The Fairmount Park Conservancy' GLOW in the Park

The Fairmount Park Conservancy' GLOW in the Park

The Fairmount Park Conservancy' GLOW in the Park

The Fairmount Park Conservancy, which works to preserve and improve the park system through the city, is certainly no slouch when it comes to fundraising. Its $500-a-head Centennial Celebration, for instance, takes place each May and generally brings in about $500,000, or half the organization's annual operating budget.   
 
Which is all well and good. After all, city parks can't operate without competent management and regular maintenance, neither of which come cheap. But the Conservancy's board wants to engage a broader swath of Philadelphia. Four years ago, they started discussing ways to connect with the next generation of park champions. The result was the development of a more accessible event. 
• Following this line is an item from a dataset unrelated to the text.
DFT results

Within HSE06 hybrid DFT, CsVO₃ (cesium vanadium oxide) [Imma] is found to have a calculated band gap E_g of 4.56 eV. Experiment gives CsVO3 (Pbcm) an optical gap of 3.4 eV (absorption edge, approximate).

Computed values

A sheet of PbSe was studied in optB88-vdW, where its calculated direct band gap equals 1.396 eV. cubic PbHfO₃ (space group Pm3̄m) was studied in MS2, where its reciprocal of the direction-averaged inverse hole effective mass equals 0.458 m0. Within PET-MAD-S 1.6+D3(BJ) (machine-learned potential), MgSnO₂ (space group P4mm) (remark: doubtful: it relaxed to a cell whose proportions differ from the given one's by over 8%) is found to have an average volume per atom of 18 Å³/atom. Cs₂AuPCl₆ (space group P4/mmm) was studied in r2SCAN, where its density equals 4.239 g/cc, its average nearest-neighbor distance equals 2.684 Å, its length of lattice vector a equals 5.018 Å, its c equals 10.99 Å and its ⟨d⟩ from the Cl site to its 2 NNs equals 2.589 Å. In₆NP₅ (space group C222) was studied in PBE, where its ΔE_f equals -0.1 eV per atom. In experiments on unstrained TiO2 (P42/mnm), the highest zone-centre phonon is 828 cm⁻¹ (300 K, polarised Raman). TiO₂ (space group P3₂21) (constrained to the GeO₂ lattice) was studied in rigid-ion Morse (force field) (remark: without LO-TO splitting), where its top zone-centre optical mode equals 942 cm⁻¹. Within PBE, ordered Sn₀.₅Si₀.₅Pb₄ (space group Cm) is found to have a ΔE_f of 0.2 eV per atom. Co₂AgCu₂ (space group R3̄m) (ε_biax = +2.4% in the (0001) plane) was studied in LDA, where its mean density of states in a window of roughly ±0.2 eV centred on E_F equals 0.654 states/eV per atom, its degree of spin polarisation around E_F equals -50.15 % and its largest atomic spin magnetic moment equals 1.674 μB. Within r2SCAN, TiRuP (space group P6̄2m) (remark: doubtful: it includes the strain energy of another functional's geometry) is found to have a ΔE_f of -1.1 eV per atom. Within SevenNet-l3i5 (machine-learned potential), BaCaHf₂O₆ (space group Pmm2) is found to have a ΔE_f of -3.3 eV per atom. Within PBEsol, ordered GaSb₀.₇₅As₀.₂₅ (space group P4̄3m) is found to have a mean density of states in a window of roughly ±0.2 eV centred on E_F of 0.021 states/eV per atom. Within GW (G₀W₀@PBE), WCrS₂Se₂ (space group P3m1) (ε_biax = -2% in the (0001) plane) is found to have a calculated bandgap of 1.0 eV.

"Everybody's a park user in the Philadelphia region, and we found that so many people want to support the parks," says Conservancy Executive Director Kathryn Ott Lovell. "So why not offer an alternative opportunity?"
 
That alternative opportunity, known as GLOW in the Park, now happens at the beginning of each fall season.
 
The third installment is scheduled to kick off at dusk on October 9. The Strawberry Mansion Music Pavilion in East Fairmount Park will be aglow with lights and the entertainment will include live music and "unusual performances." (Fire dancers have been featured at previous GLOW in the Park incarnations.)

In a nod to the Music Pavilion's heyday at the start of the 1900s, entertainment with an early twentieth-century theme will also be on offer.     
 
And while the Conservancy expects to raise about $45,000 from this year's GLOW, fundraising is not the event's only goal: it's also about recruiting and engaging people who use Philadelphia parks on a regular basis.

"We see this as an opportunity to turn park users into park supporters," explains Lovell.
 
Tickets are $75 and include a one-year Conservancy membership.